Task brief:
Please list all five names that the text on the Brocken Specter gives right after "The Brocken Specter is also known as", keeping its spelling.

Page text:
Brocken Specter - The Ghost In The Mountains...
Beware Beware of the Brocken Specter!
Have you heard the tale of the Brocken Specter?
If you climb the Broken mountain, you may see this ghostly figure through the mists....
And woe betide anyone who does! The Brocken Specter fortells the death of somebody on that mountain, and that someone could be YOU!!!
The Ghost on the Mountain...
"Now to the Brocken the witches go;
The mighty multitude here may be seen
Gathering, wizard and witch, below"— Scenes from the Faust of Goethe, translated by Mary Shelley
How the Brocken Specter Got It's Name
The Brocken Mountain, or Blocksberg, is the highest mountain of the Harz mountain range and of Northern Germany at 3,747 feet. The Brocken Specter is so called because of the legend of a hiker on the Brocken Mountain who saw a ghostly grey apparition that loomed up at him out of the mist, this frightened him so much he plunged to his death.
The mysterious Harz Mountains in Germany are are associated with folklore and fairy tales, such as Snow White, Cinderella and Hansel and Gretel. Brocken Mountain is deeply forested and shrouded in mists and fogs for approximately 300 days a year, it is easy to see why this mountain has inspired legends and fairy tales throughout the centuries.
Johann Wolfgang von Goethe (1749 -1832) made the mountain famous throughout the rest of Europe in his tragic play "Faust", about a young man who sells his soul to the devil. In Faust, Goethe uses a local legend of witches gathering on the summit of Brocken on Walpurgis night, exactly 6 months from Halloween on 30th April to celebrate the beginning of Spring.
This phenomenon was first scientifically observed by Johann Esaias Silberschlag (1721 - 1791), a Lutheran Theologist and Scientist, who wrote down his observations of the "Specter" after seeing it on Brocken Mountain.
You can actually see a Brocken Specter on any mountain or ridge, and why this phenomenon occurs is explained below......
Where to Find Brocken Mountain
The Brocken Specter is also known as....
Brockengespenst, Glockenspectre, Brocken Bow, Mountain spectre and Buddah's light....
How a Brocken Specter is Formed
If you want to see a Brocken Specter the conditions must be right. You have to find a misty or foggy mountain and climb up during the early morning or early evening! You will then need to look down the mountain into the mist, and hopefully the Brocken Specter will appear.
With sun behind you, look down the mountain into the mist. You will see your shadow, the "Specter" against the mist, which will be distorted to make your legs look long and your head small in a triangle shape. Your shadow doesn't look recognizable to you as yourself due to not only the shape but also because this shadow appears to be standing opposite you, like a ghost. This is due to perspective, you are looking into white mist and have no other objects such as houses or trees to put the shadow into context. Your depth perception is altered due to the bank of white mist.

Information:
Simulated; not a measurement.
{"formula": "PrCd3P3", "space_group": "P6_3/mmc", "property": "phonon spectrum", "method": {"name": "harmonic phonons by finite displacements in r²SCAN", "program": "Our DFT code for the forces and phonopy 4.13 for the interpolation, with our own scripts for the force constants and sums", "known_error": "In our tests of r²SCAN on insulators without moments, the highest optical frequency at Γ, without any longitudinal shift, was typically 1.3% from the measured one (91 crystals) and the entropy at 298 K 1.2% (62), with nine in ten within about 6 and 4%, but one soft polar mode was 30% too low."}, "notes": ["The force constants are from frozen waves at 8 distinct wavevectors, on a superlattice that is at least 14 Å across.", "The LO–TO splitting is from Born charges and ε∞ found by perturbation theory in our DFT code with r²SCAN.", "The optical frequencies at Γ are without the shift of the longitudinal modes.", "The sums over the modes are given whether or not the crystal survives to each temperature, and leave out anharmonicity and thermal expansion.", "The sums also lack the part of the 4f electrons that are held in the core.", "An instability between the calculated wavevectors could be missed, as could a weak one to a uniform strain.", "The Debye temperature is that of a Debye spectrum with the same mean frequency, and can lie far from the usual one, which rests on the sound waves.", "The dispersion's lines are in the reciprocal axes of the conventional cell, and run from Γ up to the wave that doubles the primitive cell. A point with * is interpolated, which is least sure for the lowest branches, and can make a real mode imaginary. At ζ = 0 the longitudinal modes have their shift for that direction.", "Our tests of these vibrations against measurement had no crystal with a partly filled 4f shell in the core.", "The remaining notes are on the crystal's structure and ground state.", "Pr is calculated as trivalent, with its 4f electrons held in the core, so their moment and levels are left out. Its PAW file is pslibrary's, regenerated with an added f projector that was set by agreement with VASP."], "caution": "Some of these results are doubtful; see the notes after them.", "values": {"has_imaginary_modes": null, "highest_frequency_cm-1": 357, "optical_frequencies_at_gamma_cm-1": [11, 11, 12, 12, 26, 26, 39, 41, 58, 58, 64, 64, 71, 77, 83, 83, 84, 84, 122, 127, 144, 184, 208, 208, 208, 208, 244, 244, 244, 244, 247, 247, 250, 299, 304, 304, 304, 304, 311], "highest_longitudinal_frequency_at_gamma_cm-1": 321, "frequencies_at_zone_boundary_cm-1": {"A": [10, 10, 10, 10, 18, 18, 18, 18, 32, 32, 50, 50, 61, 61, 61, 61, 84, 84, 84, 84, 102, 102, 139, 139, 208, 208, 208, 208, 244, 244, 244, 244, 247, 247, 250, 250, 304, 304, 304, 304, 311, 311], "M": [30, 30, 39, 41, 64, 65, 66, 68, 70, 71, 73, 76, 85, 85, 87, 91, 95, 106, 108, 112, 146, 147, 156, 156, 203, 205, 206, 208, 236, 236, 251, 252, 266, 276, 278, 287, 301, 302, 330, 330, 332, 332], "L": [30, 30, 40, 40, 65, 65, 66, 66, 70, 70, 74, 74, 85, 85, 89, 89, 101, 101, 111, 111, 147, 147, 156, 156, 204, 204, 207, 207, 236, 236, 251, 251, 270, 270, 284, 284, 302, 302, 330, 330, 332, 332]}, "dispersion_cm-1": {"(ζ, 0, 0)": {"ζ = 0": [0, 0, 0, 11, 11, 12, 12, 26, 26, 39, 41, 58, 58, 64, 64, 71, 77, 83, 84, 84, 85, 121, 127, 144, 184, 208, 208, 208, 244, 244, 244, 244, 247, 247, 250, 268, 299, 304, 304, 304, 311, 321], "ζ = 1/4*": [34, 35, 41, 41, 47, 53, 53, 58, 62, 66, 68, 77, 80, 84, 84, 84, 92, 96, 106, 106, 109, 118, 129, 132, 190, 203, 209, 226, 232, 232, 246, 247, 258, 269, 276, 292, 293, 302, 321, 321, 328, 329], "ζ = 1/2": [30, 30, 39, 41, 64, 65, 66, 68, 70, 71, 73, 76, 85, 85, 87, 91, 95, 106, 108, 112, 146, 147, 156, 156, 203, 205, 206, 208, 236, 236, 251, 252, 266, 276, 278, 287, 301, 302, 330, 330, 332, 332]}, "(ζ, ζ, 0)": {"ζ = 0": [0, 0, 0, 11, 11, 12, 12, 26, 26, 39, 41, 58, 58, 64, 64, 71, 77, 83, 84, 84, 85, 121, 127, 144, 184, 208, 208, 208, 244, 244, 244, 244, 247, 247, 250, 268, 299, 304, 304, 304, 311, 321], "ζ = 1/3": [41, 41, 61, 61, 70, 70, 75, 76, 77, 77, 78, 82, 83, 84, 86, 86, 110, 110, 125, 125, 127, 127, 157, 157, 202, 202, 207, 207, 259, 259, 266, 267, 270, 270, 282, 282, 298, 298, 312, 312, 357, 357], "ζ = 1/2": [30, 30, 39, 41, 64, 65, 66, 68, 70, 71, 73, 76, 85, 85, 87, 91, 95, 106, 108, 112, 146, 147, 156, 156, 203, 205, 206, 208, 236, 236, 251, 252, 266, 276, 278, 287, 301, 302, 330, 330, 332, 332]}, "(0, 0, ζ)": {"ζ = 0": [0, 0, 0, 11, 11, 12, 12, 26, 26, 41, 47, 58, 58, 64, 64, 71, 77, 83, 83, 84, 84, 122, 127, 144, 208, 208, 208, 208, 244, 244, 244, 244, 247, 247, 250, 250, 304, 304, 304, 304, 311, 311], "ζ = 1/4*": [8, 8, 11, 11, 13, 13, 17, 24, 24, 40, 47, 59, 59, 59, 63, 63, 83, 83, 84, 84, 89, 114, 133, 143, 208, 208, 208, 208, 244, 244, 244, 244, 247, 247, 250, 250, 304, 304, 304, 304, 311, 311], "ζ = 1/2": [10, 10, 10, 10, 18, 18, 18, 18, 32, 32, 50, 50, 61, 61, 61, 61, 84, 84, 84, 84, 102, 102, 139, 139, 208, 208, 208, 208, 244, 244, 244, 244, 247, 247, 250, 250, 304, 304, 304, 304, 311, 311]}}, "density_of_states": {"bin_width_cm-1": 20, "percent_of_modes": [0, 6, 7, 17, 11, 8, 5, 4, 0, 2, 7, 3, 7, 6, 5, 6, 4, 2]}, "mean_frequency_cm-1": 161, "mean_frequency_by_element_cm-1": {"Pr": 98, "Cd": 92, "P": 252}, "debye_temperature_of_the_mean_frequency_K": 310, "widest_gap_cm-1": 27, "branch_groups": [{"branches": 24, "range_cm-1": [0, 157], "kinetic_energy_percent": {"Cd": 71, "Pr": 24}}, {"branches": 18, "range_cm-1": [184, 357], "kinetic_energy_percent": {"P": 93}}], "zero_point_energy_meV_per_atom": 30.0, "vibrational_free_energy_meV_per_atom": {"50 K": 29, "100 K": 23, "200 K": 0, "298 K": -34, "600 K": -181, "1000 K": -435}, "vibrational_entropy_J_per_K_mol_atoms": {"50 K": 6.4, "100 K": 15.3, "200 K": 28.6, "298 K": 37.6, "600 K": 54.4, "1000 K": 67.1}, "isochoric_heat_capacity_J_per_K_mol_atoms": {"50 K": 9.6, "100 K": 16.2, "200 K": 21.7, "298 K": 23.3, "600 K": 24.5, "1000 K": 24.8}, "isochoric_specific_heat_at_298_K_J_per_g_K": 0.286, "mean_on_site_force_constant_N_per_m": {"Pr": 92, "Cd": 79, "P": 124}, "rms_displacement_along_one_axis_at_298_K_Å": null, "rms_displacement_along_one_axis_at_0_K_Å": null, "rms_displacement_by_axis_at_298_K_Å": null}, "structure": {"cell": {"a": 4.294, "c": 21.169}, "sites": [["Pr", "2a", 0, 0, 0], ["Cd", "2c", "1/3", "2/3", 0.25], ["Cd", "4f", "1/3", "2/3", 0.6274], ["P", "2d", "1/3", "2/3", 0.75], ["P", "4f", "1/3", "2/3", 0.0792]], "relaxed_in": "r²SCAN", "starting_structure": "a measured one from the Crystallography Open Database"}, "ground_state": {"method": "r²SCAN", "program": "our DFT code", "energy_above_hull_meV_per_atom": 0, "magnetic_order_without_4f_moments": "none"}, "notes_on_the_results": {"notes": ["The zone's boundary is listed only where a wave doubles the cell. The softest mode there has 76% of its kinetic energy on Cd and 23% on P, and moves the atoms mostly perpendicular to c.", "A mode at Γ or on the zone's boundary is too soft, beside the calculation's noise, to be sure of its frequency or that it's real, so the displacements are unsettled and may be far off, and the sums at 50 to 200 K are less sure than the rest.", "The remaining notes are on the crystal's structure and ground state.", "At its size, the gap in r²SCAN is typically 20 to 40% too narrow, by our tests, and can be under half the real one."]}, "run_times": {"this_property": ["Our DFT code, r²SCAN single point (14 atoms, 216 k-points): 48 s on 4 vCPUs (Intel Xeon).", "Our DFT code, r²SCAN single point, 50 runs: from 33 s (14 atoms, 216 k-points) to 12 min (84 atoms, 36 k-points) on 16 vCPUs, summing to 3.1 h.", "Our DFT code, r²SCAN DFPT permittivity and Born charges with their ground state (14 atoms, 98 k-points, 784-point k-mesh for the field's response in a reduced basis): 3.5 min on 16 vCPUs (AMD EPYC).", "phonopy, phonon spectrum and thermal properties from given force constants (14 atoms): 3 s on 4 vCPUs (AMD EPYC).", "phonopy, phonon density of states from given force constants (14 atoms): 3 s on 4 vCPUs (AMD EPYC).", "phonopy, phonon dispersion from given force constants (14 atoms): 2 s on 4 vCPUs (AMD EPYC).", "Together these used 50 vCPU-hours."]}}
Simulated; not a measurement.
{"formula": "MgCoIn2", "space_group": "Imm2", "property": "electric field gradients and quadrupole couplings", "method": {"name": "r²SCAN", "program": "dft", "known_error": "In our tests on 74 crystals, none a known magnet or with a U, 83 quadrupole couplings lay typically 10% from the measured ones, but small ones can be far off, and in four salts with nearly degenerate d orbitals Fe's Mössbauer splittings were mostly 1.6 to 3 times too large."}, "notes": ["The gradients are for atoms at rest. Vzz is the tensor's principal value of largest size. A coupling is the size of eQVzz/h, for the isotope's tabulated quadrupole moment Q (Stone, IAEA, INDC(NDS)-0833, 2021). A site's number counts its element's sites in the structure's order.", "Spin–orbit coupling is left out, which can move the gradients at and beside In. In our tests it moved some heavy elements' by next to nothing, and Bi's in Bi₂Se₃ by over half.", "The gradients are those of the magnetic state, whose order, uneven filling of the orbitals or slight distortion can give a site a gradient or an asymmetry that the structure's symmetry forbids. Where it makes a site's atoms differ, the largest is given. An NQR line leaves out the hyperfine field of that order, which would split it.", "The remaining notes are on the crystal's structure and ground state.", "r²SCAN puts the magnetic metals Cr, Fe and Co too low in energy beside many of their compounds, so one that has been made can seem unstable, most of all where that element is among its competing phases.", "r²SCAN can give a metal moments that are too large, or that the real one lacks, and can choose the wrong order."], "caution": "Some of these results are doubtful; see the notes after them.", "structure": {"cell": {"a": 2.898, "b": 4.323, "c": 13.061}, "sites": [["Mg", "2a", 0, 0, 0], ["Co", "2b", 0, 0.5, 0.3194], ["In", "2a", 0, 0, 0.6382], ["In", "2b", 0, 0.5, 0.8243]], "relaxed_in": "r²SCAN", "starting_structure": "a calculated one from the Alexandria database"}, "values": {"sites": {"Mg": {"Vzz_1e21_V_per_m2": 1.71, "asymmetry": 0.19, "isotope": "25Mg", "quadrupole_coupling_size_MHz": 8.21, "highest_NQR_line_MHz": 2.44}, "Co": {"Vzz_1e21_V_per_m2": -6.27, "asymmetry": 0.25, "isotope": "59Co", "quadrupole_coupling_size_MHz": 63.7, "highest_NQR_line_MHz": 13.6}, "In1": {"Vzz_1e21_V_per_m2": 10.5, "asymmetry": 0.88, "Vzz_axis": "along b", "isotope": "115In", "quadrupole_coupling_size_MHz": 196, "highest_NQR_line_MHz": 30.5}, "In2": {"Vzz_1e21_V_per_m2": 26.5, "asymmetry": 0.49, "Vzz_axis": "along c", "isotope": "115In", "quadrupole_coupling_size_MHz": 494, "highest_NQR_line_MHz": 80.7}}}, "ground_state": {"method": "r²SCAN", "program": "dft", "energy_above_hull_meV_per_atom": 130, "magnetic_order": "antiferromagnetic"}, "notes_on_the_results": {"notes": ["By Löwdin's projections, In1's p orbital along the axis of Vzz holds 0.81 electrons, and the two across it 0.86 each on average; In2's p orbital along the axis of Vzz holds 0.62 electrons, and the two across it 0.87 each on average. These counts move charge from anions to cations, so they compare only between sites with like neighbours, and to about 0.03 electron. In our tests such counts followed large changes of a gradient, but not always those of about 10%.", "At Mg and Co, a coarser mesh of k-points may change the gradient by up to a quarter, or by 0.04 × 10²¹ V/m² where it is small.", "Where the asymmetry is near 1, Vzz's sign and axis say little."]}, "run_times": {"this_property": ["r²SCAN single point with electric field gradients, 2 runs (8 atoms, spin-polarised): 1.8 min (1,152 k-points) and 2.9 min (2,400 k-points) on 16 vCPUs (Intel Xeon).", "r²SCAN single point (8 atoms, 540 k-points, spin-polarised): 66 s on 16 vCPUs (Intel Xeon).", "Together these used 92 vCPU-minutes."]}}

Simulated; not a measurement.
{"material": "amorphous Si₀.₈Hf₀.₂O₂ on monolayer MoS₂", "family": "amorphous insulators on monolayer channels", "design": {"channel": "MoS2", "host": "Si", "guest": "Hf", "share": 0.2, "nitrogen": 0}, "what": "one cell of amorphous Si₀.₈Hf₀.₂O₂", "formula": "Hf7O70Si28", "method": "Quenched from the melt with the learned potential PET-MAD, which also gave the vibrations, and relaxed with its cell in r²SCAN (our DFT code). The gap with vibrations is from one snapshot, so its difference from the gap at rest is noisy. A gap is at Γ. It passes over one filled level for every 20 anions, and up to as many empty ones that are spread over fewer than ten atoms. The optical permittivity is from r²SCAN in VASP.", "check_against_measurements": {"summary": "This method failed its check, against 20 barriers for holes by photoemission on MoS₂ and WS₂ of one or more layers. A change of insulator was 1.31 eV off (root mean square), where 0.5 was allowed and predicting no change gives 1.28. The values were 1.0 eV off, and the worst, one each of TiO₂ and ZnO, 2.5 eV. Three changes of channel on silica were 0.95 eV off, against 0.57. Six conduction edges by internal photoemission were from 0.4 eV too low to 1.4 eV too high. These figures are from before hydrogen was tethered to the anions in the melt. The channel's gap, which the barrier for electrons subtracts, is unchecked, as are the density, the permittivity and the bonds.", "properties": {}}, "caveats": ["By our own rule, a cell is partly crystallised if its cations' strongest Bragg peak is over half a perfect crystal's. Glassy ones have 0.15 to 0.4 of it, and some lie between.", "The hybrid's gaps of these glasses can miss those of real films by about 2 eV either way. Silica's is 9.9 eV against a measured 8.9 (Afanas'ev and Stesmans, 2000)."], "quench_ps": 13.8, "partly_crystallised": false, "density_g_cm3": 3.177, "optical_permittivity_zz": 2.254, "gap_ev": {"r2scan": 5.958, "hse06": 7.127, "dielectric_dependent_pbe0": 9.738, "dielectric_dependent_pbe0_with_vibrations": 9.337}, "cations": {"Hf": {"anions_around": 5.571, "median_bond_angstrom": 2.011}, "Si": {"anions_around": 4.0, "median_bond_angstrom": 1.617}}, "largest_force_left_ev_angstrom": 0.031, "structure_from_learned_potential": {"lattice_angstrom": [[11.772, 0.0, 0.0], [0.0, 11.772, 0.0], [0.0, 0.0, 11.772]], "sites_fractional": [["O", 0.2427, 0.7299, 0.1497], ["O", 0.4059, 0.6177, 0.9077], ["O", 0.9859, 0.4036, 0.9793], ["O", 0.2633, 0.2501, 0.5886], ["O", 0.8873, 0.2206, 0.8894], ["O", 0.3157, 0.9203, 0.5229], ["O", 0.4248, 0.2087, 0.9715], ["Si", 0.0756, 0.9367, 0.9408], ["Si", 0.9352, 0.847, 0.3043], ["O", 0.0864, 0.3691, 0.555], ["Si", 0.8939, 0.5516, 0.4444], ["O", 0.8683, 0.8225, 0.4232], ["O", 0.6151, 0.5125, 0.6492], ["Si", 0.2147, 0.862, 0.4461], ["Si", 0.3423, 0.5492, 0.6061], ["O", 0.8348, 0.5657, 0.0523], ["Si", 0.4591, 0.0896, 0.6983], ["O", 0.3395, 0.0336, 0.7361], ["O", 0.3029, 0.5696, 0.2901], ["O", 0.6798, 0.7306, 0.3396], ["Si", 0.9239, 0.2881, 0.0089], ["Si", 0.6794, 0.8885, 0.0527], ["Si", 0.4376, 0.495, 0.962], ["O", 0.8197, 0.648, 0.7557], ["O", 0.6777, 0.7925, 0.5613], ["O", 0.211, 0.5817, 0.5897], ["Si", 0.9616, 0.5373, 0.0089], ["O", 0.2088, 0.2346, 0.03], ["O", 0.6841, 0.9178, 0.9183], ["O", 0.0336, 0.6806, 0.6885], ["Hf", 0.677, 0.6671, 0.6767], ["O", 0.8719, 0.5614, 0.3123], ["O", 0.5316, 0.4364, 0.8781], ["O", 0.7663, 0.1535, 0.2108], ["Si", 0.9599, 0.3833, 0.6054], ["O", 0.3353, 0.0988, 0.3883], ["Hf", 0.8033, 0.0414, 0.9076], ["O", 0.9178, 0.2639, 0.6603], ["O", 0.1327, 0.1962, 0.4201], ["Hf", 0.5695, 0.8473, 0.2649], ["O", 0.283, 0.7779, 0.3639], ["O", 0.3581, 0.8138, 0.8031], ["O", 0.4062, 0.643, 0.6788], ["Si", 0.9483, 0.6017, 0.7612], ["Si", 0.7534, 0.7531, 0.4545], ["Si", 0.4074, 0.0041, 0.4634], ["Hf", 0.5117, 0.0655, 0.9649], ["O", 0.548, 0.0676, 0.7988], ["O", 0.7214, 0.3132, 0.7576], ["O", 0.0188, 0.6004, 0.4794], ["Si", 0.1271, 0.1462, 0.0954], ["O", 0.1763, 0.1255, 0.221], ["Si", 0.3227, 0.703, 0.2559], ["Si", 0.3085, 0.2791, 0.9499], ["O", 0.1528, 0.9742, 0.3917], ["O", 0.4871, 0.4953, 0.0882], ["O", 0.9558, 0.4737, 0.7081], ["O", 0.4042, 0.5248, 0.4862], ["O", 0.7954, 0.6289, 0.509], ["O", 0.6736, 0.7678, 0.1141], ["O", 0.9901, 0.6005, 0.8902], ["O", 0.8904, 0.7673, 0.1985], ["Si", 0.184, 0.3021, 0.4873], ["Hf", 0.0772, 0.7348, 0.1434], ["O", 0.3632, 0.4303, 0.6834], ["O", 0.0492, 0.5764, 0.1052], ["O", 0.482, 0.0625, 0.5665], ["O", 0.2596, 0.3808, 0.4042], ["O", 0.9198, 0.9831, 0.2719], ["O", 0.6752, 0.1487, 0.0039], ["Hf", 0.7704, 0.6311, 0.1931], ["Si", 0.5517, 0.4326, 0.1933], ["O", 0.3716, 0.9771, 0.9483], ["O", 0.4537, 0.2373, 0.699], ["O", 0.9993, 0.2012, 0.0845], ["O", 0.326, 0.4143, 0.9653], ["O", 0.7873, 0.0989, 0.7515], ["O", 0.7927, 0.9682, 0.0888], ["Si", 0.8289, 0.2286, 0.7576], ["O", 0.9542, 0.9801, 0.8931], ["O", 0.8812, 0.4252, 0.5005], ["Si", 0.3244, 0.2977, 0.6981], ["O", 0.5702, 0.7229, 0.7929], ["Si", 0.7066, 0.2322, 0.1137], ["O", 0.5987, 0.3051, 0.1564], ["O", 0.5627, 0.9508, 0.1001], ["O", 0.2659, 0.2677, 0.8164], ["O", 0.1356, 0.79, 0.5313], ["O", 0.4604, 0.4117, 0.2965], ["Si", 0.7962, 0.0198, 0.2229], ["Si", 0.3577, 0.4712, 0.3661], ["Si", 0.1003, 0.6644, 0.57], ["Si", 0.3079, 0.9377, 0.8336], ["O", 0.453, 0.7312, 0.2305], ["Hf", 0.5741, 0.3807, 0.7327], ["O", 0.1228, 0.0254, 0.0348], ["O", 0.1714, 0.9321, 0.8416], ["O", 0.806, 0.3167, 0.0715], ["O", 0.6538, 0.5137, 0.2267], ["O", 0.4874, 0.9355, 0.3782], ["Si", 0.4354, 0.7016, 0.8011], ["O", 0.0576, 0.8178, 0.0025], ["Si", 0.2004, 0.0963, 0.353], ["O", 0.065, 0.8051, 0.3014], ["O", 0.7012, 0.9549, 0.291]]}, "structure_after_r2scan": {"lattice_angstrom": [[11.868, 0.256, 0.182], [0.256, 11.796, 0.175], [0.182, 0.175, 11.795]], "sites_fractional": [["O", 0.2451, 0.7321, 0.1489], ["O", 0.3963, 0.6113, 0.9005], ["O", 0.9854, 0.4022, 0.9788], ["O", 0.2712, 0.2521, 0.5903], ["O", 0.8873, 0.224, 0.8895], ["O", 0.3094, 0.9194, 0.5257], ["O", 0.4264, 0.2004, 0.9669], ["Si", 0.0814, 0.9424, 0.9519], ["Si", 0.9326, 0.8424, 0.3003], ["O", 0.0945, 0.3752, 0.5619], ["Si", 0.8974, 0.5525, 0.4485], ["O", 0.863, 0.8182, 0.4196], ["O", 0.6139, 0.5149, 0.6496], ["Si", 0.2126, 0.8663, 0.4479], ["Si", 0.3411, 0.5508, 0.605], ["O", 0.8425, 0.5655, 0.0589], ["Si", 0.4615, 0.088, 0.6934], ["O", 0.3422, 0.0388, 0.7372], ["O", 0.3014, 0.5779, 0.2971], ["O", 0.6787, 0.727, 0.3425], ["Si", 0.9221, 0.2888, 0.0066], ["Si", 0.6816, 0.8873, 0.0544], ["Si", 0.4334, 0.4901, 0.9598], ["O", 0.8148, 0.6461, 0.7583], ["O", 0.6716, 0.7936, 0.5605], ["O", 0.2094, 0.5814, 0.5878], ["Si", 0.9678, 0.5364, 0.0092], ["O", 0.2091, 0.228, 0.0278], ["O", 0.6862, 0.9228, 0.9202], ["O", 0.0255, 0.6797, 0.6836], ["Hf", 0.676, 0.6651, 0.6763], ["O", 0.8718, 0.5571, 0.3176], ["O", 0.527, 0.4277, 0.8747], ["O", 0.7565, 0.1498, 0.2058], ["Si", 0.9675, 0.385, 0.6126], ["O", 0.3305, 0.0963, 0.3869], ["Hf", 0.8057, 0.0438, 0.9105], ["O", 0.9285, 0.264, 0.6647], ["O", 0.1362, 0.2039, 0.4282], ["Hf", 0.5663, 0.8441, 0.2654], ["O", 0.2828, 0.7887, 0.3598], ["O", 0.3527, 0.8147, 0.7994], ["O", 0.3985, 0.6451, 0.6742], ["Si", 0.9449, 0.6014, 0.7624], ["Si", 0.7496, 0.7531, 0.4544], ["Si", 0.4018, 0.0008, 0.4646], ["Hf", 0.5161, 0.0566, 0.9574], ["O", 0.5513, 0.0597, 0.7897], ["O", 0.7231, 0.3133, 0.7522], ["O", 0.0191, 0.6033, 0.4769], ["Si", 0.1259, 0.146, 0.0989], ["O", 0.1698, 0.1342, 0.2264], ["Si", 0.3233, 0.709, 0.2557], ["Si", 0.3104, 0.2756, 0.9505], ["O", 0.1473, 0.9801, 0.3955], ["O", 0.4846, 0.5004, 0.0828], ["O", 0.9574, 0.4726, 0.7149], ["O", 0.4052, 0.524, 0.4856], ["O", 0.7956, 0.6295, 0.5131], ["O", 0.6785, 0.7657, 0.1159], ["O", 0.9891, 0.6026, 0.8888], ["O", 0.8929, 0.7611, 0.1992], ["Si", 0.1906, 0.3056, 0.491], ["Hf", 0.0813, 0.7285, 0.1431], ["O", 0.3659, 0.4307, 0.6824], ["O", 0.0575, 0.5722, 0.0989], ["O", 0.4768, 0.0582, 0.5613], ["O", 0.2649, 0.3833, 0.4051], ["O", 0.911, 0.9788, 0.268], ["O", 0.6753, 0.1506, 0.999], ["Hf", 0.7723, 0.6274, 0.1973], ["Si", 0.5513, 0.4377, 0.1874], ["O", 0.3811, 0.9704, 0.945], ["O", 0.4589, 0.2354, 0.6937], ["O", 0.9979, 0.2008, 0.0834], ["O", 0.3271, 0.4081, 0.9733], ["O", 0.7969, 0.1012, 0.7539], ["O", 0.7895, 0.9647, 0.0892], ["Si", 0.8341, 0.2302, 0.7583], ["O", 0.9606, 0.9901, 0.9074], ["O", 0.889, 0.4274, 0.5088], ["Si", 0.3298, 0.2988, 0.6972], ["O", 0.5614, 0.7175, 0.7887], ["Si", 0.7019, 0.2324, 0.1068], ["O", 0.5949, 0.309, 0.1501], ["O", 0.5623, 0.9492, 0.1012], ["O", 0.2713, 0.2723, 0.8176], ["O", 0.1318, 0.7896, 0.5276], ["O", 0.463, 0.4177, 0.2948], ["Si", 0.7878, 0.0158, 0.2214], ["Si", 0.3594, 0.4748, 0.3677], ["Si", 0.0969, 0.6643, 0.5663], ["Si", 0.3117, 0.941, 0.8347], ["O", 0.4536, 0.7325, 0.2298], ["Hf", 0.5738, 0.3793, 0.7281], ["O", 0.1257, 0.021, 0.0504], ["O", 0.1766, 0.946, 0.8507], ["O", 0.8016, 0.3155, 0.068], ["O", 0.6526, 0.5147, 0.2172], ["O", 0.4824, 0.9288, 0.3802], ["Si", 0.4277, 0.6987, 0.7956], ["O", 0.0646, 0.8181, 0.0048], ["Si", 0.1963, 0.1011, 0.3568], ["O", 0.064, 0.8056, 0.2964], ["O", 0.6934, 0.9507, 0.2897]]}, "run_times": ["r²SCAN and HSE06 on the channel in our DFT code, 2 runs (3 to 12 atoms): 8 to 30 s each on 16 vCPUs (AMD EPYC, Intel Xeon).", "melt, quench and vibrations of the glass with PET-MAD, 6 runs (105 atoms): 878 to 936 s each on 4 vCPUs (Intel Xeon).", "r²SCAN relaxation of the glass in our DFT code, 6 runs (105 atoms): 92 to 231 s each on 16 vCPUs (AMD EPYC, Intel Xeon).", "levels of the glass in our DFT code, once with HSE06 and twice with dielectric-dependent PBE0, 6 runs (105 atoms): 227 to 608 s each on 16 vCPUs (AMD EPYC, Intel Xeon).", "melt and quench of the film with PET-MAD, 16 runs (132 atoms): 794 to 2,226 s each on 4 vCPUs (AMD EPYC, Intel Xeon).", "relaxation of the sheet on the film with PET-MAD and D3, 16 runs (168 atoms): 414 to 734 s each on 4 vCPUs (AMD EPYC).", "r²SCAN+rVV10 relaxation of the stack in our DFT code, 16 runs (168 atoms): 65 to 199 s each on 16 vCPUs (AMD EPYC, Intel Xeon)."]}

Result of the exercise:
- Brockengespenst
- Glockenspectre
- Brocken Bow
- Mountain spectre
- Buddah's light